On 2 April 1942, Japanese immigrants in Latin America interned in the Panama Canal Zone (PCZ) boarded the USAT ‘Etolin’ bound for the United States. In the years before and immediately following the attack on Pearl Harbor, the Army G-2 tasked the Military Intelligence Division (MID) with gathering intelligence on potential sabotage and espionage activities in Latin America, including information on thousands of Japanese immigrants living there. After years of surveillance and suspicion, the U.S. government approved the internment and deportation of these immigrants from across Latin America.

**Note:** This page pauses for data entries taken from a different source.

First-principles data

formula; space group; theory; net spin moment [μ_B/atom]
Al₃ZnZr₂; P6₃/mmc; DFT (LDA); 0.00
Ba₂CoO₆Te; C2/m; DFT-HSE06; 0.00
InPd₅Te; P4/mmm; DFT-r2SCAN; 0.00
C₄HfTa₃; R-3m; DFT-r2SCAN; 0.00
bismuth niobate; P-1; DFT-HSE06; 0.00
FeSi-type SbZr; -; DFT-r2SCAN; 0.00
Cs₃Nb₂S₁₁; P2₁/c; r²SCAN+rVV10; 0.00
layered perovskite LaNaO₄Ti; -; r²SCAN+U; 0.00
Ag₂MgS₄Si; I-42m; DFT-r2SCAN; 0.00
S₄SiZn₂; I-4; DFT-r2SCAN; 0.00
Ti4As3; I-43d; r²SCAN+rVV10; 0.00
Lu₃Sb₂Se; Immm; DFT-r2SCAN; 0.00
r2SCAN run on tetragonal inverse spinel magnesium orthostannate finished: mass density = 4.76 g cm⁻³, E_hull (compound itself excluded from the hull) = -11 meV per atom, cohesive energy = 5.09 eV/atom; vs experiment: Mg2SnO4 (Fd-3m): density 4.74 g/cm³
r2SCAN run on Ni3Ga2Al in P-6m2 finished: theoretical band gap Eg = 0.00 eV
r2SCAN run on NaAu5 in P6/mmm finished: mass density = 13.62 g cm⁻³, E_hull (compound itself excluded from the hull) = -13 meV per atom, cohesive energy = 3.24 eV/atom, density of states at the Fermi energy = 0.22 per eV per atom
r2SCAN run on TaNbN₂ in P-6 finished: bulk elastic modulus = 317 GPa
r2SCAN run on Ba5Nb5O14 in P2/m finished: volume per atom = 14.3 Å3/atom
r²SCAN+U run on Cu2MoO4 in C2/c finished: bulk elastic modulus = 64 GPa
r²SCAN+rVV10 run on BeTe in F-43m finished: bulk elastic modulus = 61 GPa; vs experiment: bulk modulus 66.8 GPa (zinc blende (B3), powder, 300 K)
r2SCAN run on Mg₂S₂Cl₃ in P-1 finished: position of the hole polaron level relative to the valence band edge = 1.87 eV, hole self-trapping energy = 1.09 eV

The Panama Canal, the most direct pathway between the Atlantic and Pacific Oceans, represented a significant security threat during wartime. Prior to America’s entrance into World War II, the U.S. government was cognizant of Japanese, German, and Italian communities moving through and settling in Latin America. The agricultural economies of these countries required an abundance of workers, many of whom migrated there between the 1880s and 1914. Approximately 18,000 Japanese migrant workers lived in Peru alone by 1923. It represented the third largest Japanese migrant population in Latin America, behind Mexico and Brazil. Small Japanese communities also began forming around the PCZ in the early 1900s due to increased traffic through the canal.

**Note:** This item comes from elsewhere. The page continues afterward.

Computed values

| Compound | Symmetry | Functional | Result |
|---|---|---|---|
| Na₂WO₄ | Fddd | r²SCAN | bulk modulus 38 GPa |
| ScMgAu₂ | Fm3̄m | r²SCAN | mean formation energy of a set of vacancies 1.22 eV |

In 1933, the Office of Naval Intelligence (ONI) began keeping registers of Japanese Panamanians and reported their activities to the U.S. government. Surveillance extended beyond Japanese immigrants in the PCZ and Panama. Eleven other nations—Bolivia, Colombia, Costa Rica, the Dominican Republic, Ecuador, El Salvador, Guatemala, Haiti, Honduras, Nicaragua, and Peru—aided the Americans in their surveillance and later internment of the Japanese.

In June 1940, the ONI, MID, and Federal Bureau of Investigation (FBI) signed a delimitations agreement whereby the FBI assumed responsibility for domestic intelligence operations and the MID for intelligence related to military personnel and civilians living in American territories, such as the PCZ and the Philippines. Despite not having the authority to investigate subversive activities in surrounding Latin American communities, the MID’s existing attaché offices in these countries allowed the organization to continue gathering information and planning countersubversive operations in the southern hemisphere. In late 1940, heightened tensions led to several arrests of Japanese officers aboard ocean liners crossing the PCZ; in mid-1941, the canal closed permanently to Japanese ships. In October 1941, the U.S. and Panamanian governments agreed to assist one another in mass internments of Japanese citizens in their territories should Japan attack American or Latin American interests.

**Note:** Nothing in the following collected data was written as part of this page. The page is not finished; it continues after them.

Formula & Symmetry & Case & Method & Tensile surface stress averaged over directions [N/m] \\
\hline
delta-GeS2 & I41/acd & (112) surface, ending in 0.5 S (out of 5 S) over Ge, 4.5 S (out of 5 S) and 3 S & r²SCAN+rVV10 & 0.1 \\
Sc$_{2}$S(110) surface & #129 & terminated by Sc$_{2}$S over Sc$_{2}$S & DFT (r2SCAN) & 0.9 \\
LaFe$_{2}$P$_{2}$(001) surface & #139 & terminated by half a plane of La over P & DFT (r2SCAN) & -0.1 \\
BaCaVO(PO4)2 & P21/c & (100) surface, ending in half a plane of O over half a plane of O and O & r²SCAN+U & 0.7 \\
TaSi2 & I4/mmm & (110) surface, ending in TaSi2 over TaSi2 & DFT (r2SCAN) & 2.9 \\
Sr$_{4}$Ir$_{6}$O$_{19}$(100) surface & #197 & terminated by 2 O over IrO$_{2}$ & DFT (r2SCAN) & 0.2 \\
InGeSbO$_{6}$(100) surface & #102 & terminated by 2 O over O & DFT (r2SCAN) & 1.5 \\
BaZn$_{2}$Si$_{2}$(103) surface & #139 & terminated by Zn over Si & DFT (r2SCAN) & 1.6 \\
Sb$_{3}$O$_{4}$Cl(100) surface & #13 & terminated by half a plane of Cl over Sb & DFT (r2SCAN) & 0.3 \\
BaMoOF$_{4}$(010) surface & #57 & terminated by 3 F over Ba & r²SCAN+U & 0.9 \\
florenskyite (TiFeP) & - & (001) surface plane, terminated by Fe over P & DFT (r2SCAN) & 1.4 \\
CuRuF$_{6}$(1-11) surface & #2 & terminated by half a plane of F over 2 F and CuRu & DFT (r2SCAN) & 1.4 \\
CuHg2InS4 & Pmn21 & (010) surface, ending in 2 Hg over 2 S & DFT (r2SCAN) & 0.1 \\
ThSiTe(116) surface & #139 & terminated by Te over Th & r²SCAN+rVV10 & 0.4 \\
Bi$_{2}$TiO$_{5}$(110) surface & #36 & terminated by Bi over O & DFT (r2SCAN) & 0.3 \\
MnGaSe$_{3}$(100) surface & #62 & terminated by Se over Se and Mn & DFT (r2SCAN) & 0.2 \\
face-centered cubic Sr(111) surface & - & terminated by Sr over Sr & DFT (r2SCAN) & 0.0 \\
Ti2Se3 & R-3 & (0001) surface, ending in half a plane of Ti over 3 Se & DFT (r2SCAN) & -0.5 \\
Sc$_{6}$AsS$_{5}$(010) surface & #12 & terminated by Sc$_{2}$S$_{2}$ over Sc$_{2}$AsS & DFT (r2SCAN) & 1.1 \\
L21 Ni$_{2}$ZrSn(110) surface & - & terminated by Ni$_{2}$ZrSn over Ni$_{2}$ZrSn & DFT (r2SCAN) & 2.8 \\
Ca5MgZn2 & I4/mcm & (110) surface, ending in half a plane of Ca2Mg2 over 2 Ca & DFT (r2SCAN) & 0.3 \\
L12 ScIr$_{3}$(111) surface & - & terminated by ScIr$_{3}$ over ScIr$_{3}$ & DFT (r2SCAN) & 2.8 \\
Ti$_{6}$SiN$_{4}$(130) surface & #63 & terminated by half a plane of Si over Ti & DFT (r2SCAN) & 3.2 \\
Ti$_{3}$Rh$_{2}$Pt(131) surface & #65 & terminated by Ti$_{3}$Rh$_{2}$Pt over Ti$_{3}$Rh$_{2}$Pt & DFT (r2SCAN) & 2.3 \\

The attack on Pearl Harbor on 7 December 1941 made this plan a reality. The Associated Press reported that within an hour of receiving news of the attack, Panamanian officials began rounding up Japanese immigrants and interning them in local jails before moving them to temporary internment camps in the PCZ. Over the course of several months, Japanese immigrants from several Latin American nations were forced to build and live in PCZ tent cities while awaiting deportation to America.

On 2 April 1942, about 200 Japanese internees from Panama, Costa Rica, and Mexico were deported to the U.S. The group arrived in New Orleans, Louisiana, on 8 April and were transferred to internment facilities in Camp Livingston, Louisiana; Fort Sill, Oklahoma; and Seagoville and Kenedy, Texas. Back in the PCZ, Japanese Peruvians were held for longer periods in internment camps until they too were transported to America. Between 1941–1946, approximately 2,300 men, women, and children deported from thirteen Latin American countries were held in Japanese internment camps in the U.S. through the end of the war.